Problem to work on. Only one portion of the data is to be written out: from the line bearing "20. tetragonal TiTaRu₂" through the line bearing "21. HfO2 (space". Write it exactly as it appears.

Data excerpts:
++++++++++
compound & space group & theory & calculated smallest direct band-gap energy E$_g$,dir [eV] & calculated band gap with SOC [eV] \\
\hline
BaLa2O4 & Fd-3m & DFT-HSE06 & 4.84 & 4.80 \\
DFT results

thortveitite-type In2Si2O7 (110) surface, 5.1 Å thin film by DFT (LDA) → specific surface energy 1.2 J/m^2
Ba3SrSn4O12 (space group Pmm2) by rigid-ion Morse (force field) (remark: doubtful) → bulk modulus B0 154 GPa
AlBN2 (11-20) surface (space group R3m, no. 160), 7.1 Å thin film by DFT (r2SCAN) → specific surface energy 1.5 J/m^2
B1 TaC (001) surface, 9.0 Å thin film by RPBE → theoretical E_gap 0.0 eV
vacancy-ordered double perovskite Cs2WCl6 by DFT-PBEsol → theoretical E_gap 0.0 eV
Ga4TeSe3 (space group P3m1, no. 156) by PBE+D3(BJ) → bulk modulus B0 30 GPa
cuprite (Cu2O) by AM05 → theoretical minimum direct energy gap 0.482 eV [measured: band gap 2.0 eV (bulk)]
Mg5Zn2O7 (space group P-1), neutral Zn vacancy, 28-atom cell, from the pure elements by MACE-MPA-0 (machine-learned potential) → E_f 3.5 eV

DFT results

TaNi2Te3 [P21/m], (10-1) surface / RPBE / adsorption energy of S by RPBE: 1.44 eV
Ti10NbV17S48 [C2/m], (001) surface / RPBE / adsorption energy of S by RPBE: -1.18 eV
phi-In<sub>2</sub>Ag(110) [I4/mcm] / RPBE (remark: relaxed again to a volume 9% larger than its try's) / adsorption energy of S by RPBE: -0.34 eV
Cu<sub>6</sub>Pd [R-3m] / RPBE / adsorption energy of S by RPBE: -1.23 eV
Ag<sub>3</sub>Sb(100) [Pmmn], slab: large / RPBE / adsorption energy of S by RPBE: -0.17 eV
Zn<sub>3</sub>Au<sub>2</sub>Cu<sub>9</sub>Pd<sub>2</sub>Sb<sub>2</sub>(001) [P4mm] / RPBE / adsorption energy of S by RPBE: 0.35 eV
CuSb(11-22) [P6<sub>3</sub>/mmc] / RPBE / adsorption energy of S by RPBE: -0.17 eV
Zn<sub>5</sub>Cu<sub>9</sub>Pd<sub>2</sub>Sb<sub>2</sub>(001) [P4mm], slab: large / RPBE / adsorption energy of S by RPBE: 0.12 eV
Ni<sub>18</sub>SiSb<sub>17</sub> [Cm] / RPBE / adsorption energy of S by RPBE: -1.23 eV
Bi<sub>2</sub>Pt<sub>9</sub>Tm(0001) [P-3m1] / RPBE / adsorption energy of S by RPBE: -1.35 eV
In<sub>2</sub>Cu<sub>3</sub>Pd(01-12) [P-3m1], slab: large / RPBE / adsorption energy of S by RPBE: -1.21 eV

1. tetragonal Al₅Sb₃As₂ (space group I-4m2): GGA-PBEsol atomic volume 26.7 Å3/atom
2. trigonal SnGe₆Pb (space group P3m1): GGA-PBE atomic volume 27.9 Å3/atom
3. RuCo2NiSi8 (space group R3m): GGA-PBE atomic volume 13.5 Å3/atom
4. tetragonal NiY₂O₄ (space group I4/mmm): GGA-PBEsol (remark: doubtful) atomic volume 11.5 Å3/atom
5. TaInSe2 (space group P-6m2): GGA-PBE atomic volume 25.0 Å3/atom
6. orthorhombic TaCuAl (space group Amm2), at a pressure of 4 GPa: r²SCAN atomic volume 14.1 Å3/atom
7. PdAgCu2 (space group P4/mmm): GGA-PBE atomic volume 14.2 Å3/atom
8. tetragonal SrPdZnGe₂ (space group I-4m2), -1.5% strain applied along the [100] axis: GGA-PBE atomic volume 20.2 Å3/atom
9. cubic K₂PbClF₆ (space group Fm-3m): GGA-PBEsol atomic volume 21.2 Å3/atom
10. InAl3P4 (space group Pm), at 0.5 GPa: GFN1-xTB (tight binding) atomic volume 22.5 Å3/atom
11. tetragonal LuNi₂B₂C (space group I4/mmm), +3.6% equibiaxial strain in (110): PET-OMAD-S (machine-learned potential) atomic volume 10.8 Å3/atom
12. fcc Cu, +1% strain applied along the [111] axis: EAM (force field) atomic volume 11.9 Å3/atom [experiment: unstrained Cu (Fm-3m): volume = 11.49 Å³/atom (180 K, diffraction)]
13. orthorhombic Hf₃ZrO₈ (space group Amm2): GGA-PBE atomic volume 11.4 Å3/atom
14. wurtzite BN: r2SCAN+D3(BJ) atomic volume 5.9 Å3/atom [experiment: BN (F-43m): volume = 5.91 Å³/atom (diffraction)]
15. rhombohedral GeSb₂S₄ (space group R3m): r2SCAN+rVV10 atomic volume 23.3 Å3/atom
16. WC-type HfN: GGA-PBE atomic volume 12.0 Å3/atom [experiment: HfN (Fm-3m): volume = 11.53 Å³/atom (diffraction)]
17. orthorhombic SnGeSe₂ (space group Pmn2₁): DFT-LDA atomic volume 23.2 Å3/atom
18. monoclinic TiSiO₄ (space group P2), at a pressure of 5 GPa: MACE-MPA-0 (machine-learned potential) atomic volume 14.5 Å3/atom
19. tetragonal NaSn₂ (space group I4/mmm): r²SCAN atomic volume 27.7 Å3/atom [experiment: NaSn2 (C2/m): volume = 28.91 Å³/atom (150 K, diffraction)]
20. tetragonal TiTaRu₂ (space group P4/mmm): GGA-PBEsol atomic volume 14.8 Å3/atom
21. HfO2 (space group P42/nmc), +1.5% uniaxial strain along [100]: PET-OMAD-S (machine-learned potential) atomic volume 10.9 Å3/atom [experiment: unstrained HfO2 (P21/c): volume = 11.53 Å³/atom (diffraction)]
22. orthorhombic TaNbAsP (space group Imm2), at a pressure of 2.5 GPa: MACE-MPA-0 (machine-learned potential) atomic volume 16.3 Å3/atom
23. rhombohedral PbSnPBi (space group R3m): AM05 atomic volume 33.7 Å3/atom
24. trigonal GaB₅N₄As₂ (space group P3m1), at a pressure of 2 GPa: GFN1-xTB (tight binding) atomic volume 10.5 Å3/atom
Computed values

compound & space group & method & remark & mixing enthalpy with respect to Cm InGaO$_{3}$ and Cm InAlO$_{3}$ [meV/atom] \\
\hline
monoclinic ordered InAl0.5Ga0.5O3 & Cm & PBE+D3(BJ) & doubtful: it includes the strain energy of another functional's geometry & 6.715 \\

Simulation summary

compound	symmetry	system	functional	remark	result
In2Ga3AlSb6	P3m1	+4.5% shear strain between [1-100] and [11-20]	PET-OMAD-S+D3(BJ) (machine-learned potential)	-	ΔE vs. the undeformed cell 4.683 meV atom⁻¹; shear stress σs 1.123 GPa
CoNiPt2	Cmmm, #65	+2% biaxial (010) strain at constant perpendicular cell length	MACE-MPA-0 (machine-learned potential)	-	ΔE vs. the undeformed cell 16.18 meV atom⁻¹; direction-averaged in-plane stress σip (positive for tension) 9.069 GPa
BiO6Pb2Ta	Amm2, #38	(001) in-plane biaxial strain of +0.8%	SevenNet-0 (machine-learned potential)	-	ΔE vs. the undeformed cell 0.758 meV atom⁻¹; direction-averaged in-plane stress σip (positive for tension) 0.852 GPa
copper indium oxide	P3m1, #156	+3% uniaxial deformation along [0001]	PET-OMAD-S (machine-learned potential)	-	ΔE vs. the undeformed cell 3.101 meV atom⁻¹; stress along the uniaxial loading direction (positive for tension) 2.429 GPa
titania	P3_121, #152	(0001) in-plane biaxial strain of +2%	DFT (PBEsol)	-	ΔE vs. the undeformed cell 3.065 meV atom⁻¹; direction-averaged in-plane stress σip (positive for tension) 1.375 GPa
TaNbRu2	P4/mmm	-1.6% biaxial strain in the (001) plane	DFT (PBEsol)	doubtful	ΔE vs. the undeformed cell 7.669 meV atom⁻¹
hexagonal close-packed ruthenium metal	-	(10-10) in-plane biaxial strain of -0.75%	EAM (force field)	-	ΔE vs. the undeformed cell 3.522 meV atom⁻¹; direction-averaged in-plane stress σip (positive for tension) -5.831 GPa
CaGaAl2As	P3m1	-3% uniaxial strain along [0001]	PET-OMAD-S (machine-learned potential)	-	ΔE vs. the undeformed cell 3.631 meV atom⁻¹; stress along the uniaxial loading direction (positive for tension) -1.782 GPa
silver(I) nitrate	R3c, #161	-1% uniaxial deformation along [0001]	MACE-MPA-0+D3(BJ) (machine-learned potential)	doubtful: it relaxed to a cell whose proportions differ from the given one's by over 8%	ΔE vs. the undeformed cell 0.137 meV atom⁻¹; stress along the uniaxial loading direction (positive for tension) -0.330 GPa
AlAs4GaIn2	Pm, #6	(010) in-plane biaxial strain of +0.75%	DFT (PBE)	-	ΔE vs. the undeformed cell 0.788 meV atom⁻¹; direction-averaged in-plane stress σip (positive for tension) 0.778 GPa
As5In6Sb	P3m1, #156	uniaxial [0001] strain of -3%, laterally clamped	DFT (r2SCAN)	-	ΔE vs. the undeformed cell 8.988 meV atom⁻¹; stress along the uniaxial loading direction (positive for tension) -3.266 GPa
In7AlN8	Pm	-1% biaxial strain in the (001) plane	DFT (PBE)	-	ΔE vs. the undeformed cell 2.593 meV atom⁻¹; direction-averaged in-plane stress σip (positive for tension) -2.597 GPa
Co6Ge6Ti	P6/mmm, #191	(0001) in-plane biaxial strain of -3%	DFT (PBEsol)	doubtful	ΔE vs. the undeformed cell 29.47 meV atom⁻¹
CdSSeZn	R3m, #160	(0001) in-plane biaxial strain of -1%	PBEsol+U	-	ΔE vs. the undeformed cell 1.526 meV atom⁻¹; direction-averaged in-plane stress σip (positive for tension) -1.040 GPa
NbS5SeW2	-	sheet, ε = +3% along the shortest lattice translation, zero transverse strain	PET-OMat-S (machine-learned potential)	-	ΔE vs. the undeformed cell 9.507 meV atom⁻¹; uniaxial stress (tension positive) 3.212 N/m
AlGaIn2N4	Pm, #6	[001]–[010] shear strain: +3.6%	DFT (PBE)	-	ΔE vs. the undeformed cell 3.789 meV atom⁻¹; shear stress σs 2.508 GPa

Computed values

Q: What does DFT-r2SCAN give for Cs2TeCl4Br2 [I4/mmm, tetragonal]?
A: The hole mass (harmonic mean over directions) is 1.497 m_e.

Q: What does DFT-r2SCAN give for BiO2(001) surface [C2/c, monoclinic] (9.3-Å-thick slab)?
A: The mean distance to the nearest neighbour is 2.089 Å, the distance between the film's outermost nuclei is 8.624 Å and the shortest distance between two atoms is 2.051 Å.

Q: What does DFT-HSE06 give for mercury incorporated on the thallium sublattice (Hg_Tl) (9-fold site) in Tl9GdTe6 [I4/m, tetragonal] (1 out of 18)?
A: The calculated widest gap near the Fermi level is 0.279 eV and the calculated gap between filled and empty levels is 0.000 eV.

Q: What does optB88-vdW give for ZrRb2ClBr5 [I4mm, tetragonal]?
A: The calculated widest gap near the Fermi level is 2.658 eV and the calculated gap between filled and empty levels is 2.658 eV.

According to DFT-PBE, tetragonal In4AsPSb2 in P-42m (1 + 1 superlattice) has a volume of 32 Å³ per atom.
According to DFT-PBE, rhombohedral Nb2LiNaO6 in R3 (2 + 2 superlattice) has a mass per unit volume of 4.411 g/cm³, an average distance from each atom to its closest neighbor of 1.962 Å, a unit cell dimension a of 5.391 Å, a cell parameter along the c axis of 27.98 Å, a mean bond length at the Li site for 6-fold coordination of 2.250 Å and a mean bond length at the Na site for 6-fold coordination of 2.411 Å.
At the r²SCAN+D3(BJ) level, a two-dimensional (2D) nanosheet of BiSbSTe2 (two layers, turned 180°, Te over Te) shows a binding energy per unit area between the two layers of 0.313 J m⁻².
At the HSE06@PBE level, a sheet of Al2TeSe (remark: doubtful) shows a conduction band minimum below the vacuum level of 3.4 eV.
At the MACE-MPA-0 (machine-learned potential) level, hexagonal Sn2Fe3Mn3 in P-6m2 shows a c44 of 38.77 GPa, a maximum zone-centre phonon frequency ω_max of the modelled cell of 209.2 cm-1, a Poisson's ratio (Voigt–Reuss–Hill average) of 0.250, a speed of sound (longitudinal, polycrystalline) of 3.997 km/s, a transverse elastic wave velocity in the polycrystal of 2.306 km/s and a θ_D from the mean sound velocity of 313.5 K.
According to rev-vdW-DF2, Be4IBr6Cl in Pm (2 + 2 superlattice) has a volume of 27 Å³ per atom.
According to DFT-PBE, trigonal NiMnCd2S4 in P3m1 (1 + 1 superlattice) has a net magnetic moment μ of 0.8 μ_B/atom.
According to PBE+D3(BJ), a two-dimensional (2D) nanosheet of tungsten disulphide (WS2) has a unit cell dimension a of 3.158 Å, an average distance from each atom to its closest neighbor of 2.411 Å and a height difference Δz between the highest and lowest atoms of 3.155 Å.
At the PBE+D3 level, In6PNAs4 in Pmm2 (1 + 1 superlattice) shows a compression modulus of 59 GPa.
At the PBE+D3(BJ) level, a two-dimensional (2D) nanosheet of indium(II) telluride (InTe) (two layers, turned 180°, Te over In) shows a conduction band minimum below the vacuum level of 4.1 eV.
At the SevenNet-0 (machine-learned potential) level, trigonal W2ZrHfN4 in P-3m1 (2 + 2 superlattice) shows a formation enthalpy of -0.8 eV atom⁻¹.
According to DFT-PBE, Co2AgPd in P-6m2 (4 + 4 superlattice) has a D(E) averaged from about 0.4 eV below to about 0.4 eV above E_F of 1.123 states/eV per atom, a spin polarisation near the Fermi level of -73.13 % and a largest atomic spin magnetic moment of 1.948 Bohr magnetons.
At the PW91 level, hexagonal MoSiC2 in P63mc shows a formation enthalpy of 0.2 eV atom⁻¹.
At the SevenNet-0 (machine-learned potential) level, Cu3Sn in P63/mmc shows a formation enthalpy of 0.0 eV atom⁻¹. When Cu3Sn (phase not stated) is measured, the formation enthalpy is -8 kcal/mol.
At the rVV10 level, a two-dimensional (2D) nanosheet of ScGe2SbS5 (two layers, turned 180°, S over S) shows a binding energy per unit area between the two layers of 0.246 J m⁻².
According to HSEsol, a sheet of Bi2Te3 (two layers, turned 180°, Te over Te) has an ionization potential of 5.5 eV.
++++++++++
Written response.
20. tetragonal TiTaRu₂ (space group P4/mmm): GGA-PBEsol atomic volume 14.8 Å3/atom
21. HfO2 (space group P42/nmc), +1.5% uniaxial strain along [100]: PET-OMAD-S (machine-learned potential) atomic volume 10.9 Å3/atom [experiment: unstrained HfO2 (P21/c): volume = 11.53 Å³/atom (diffraction)]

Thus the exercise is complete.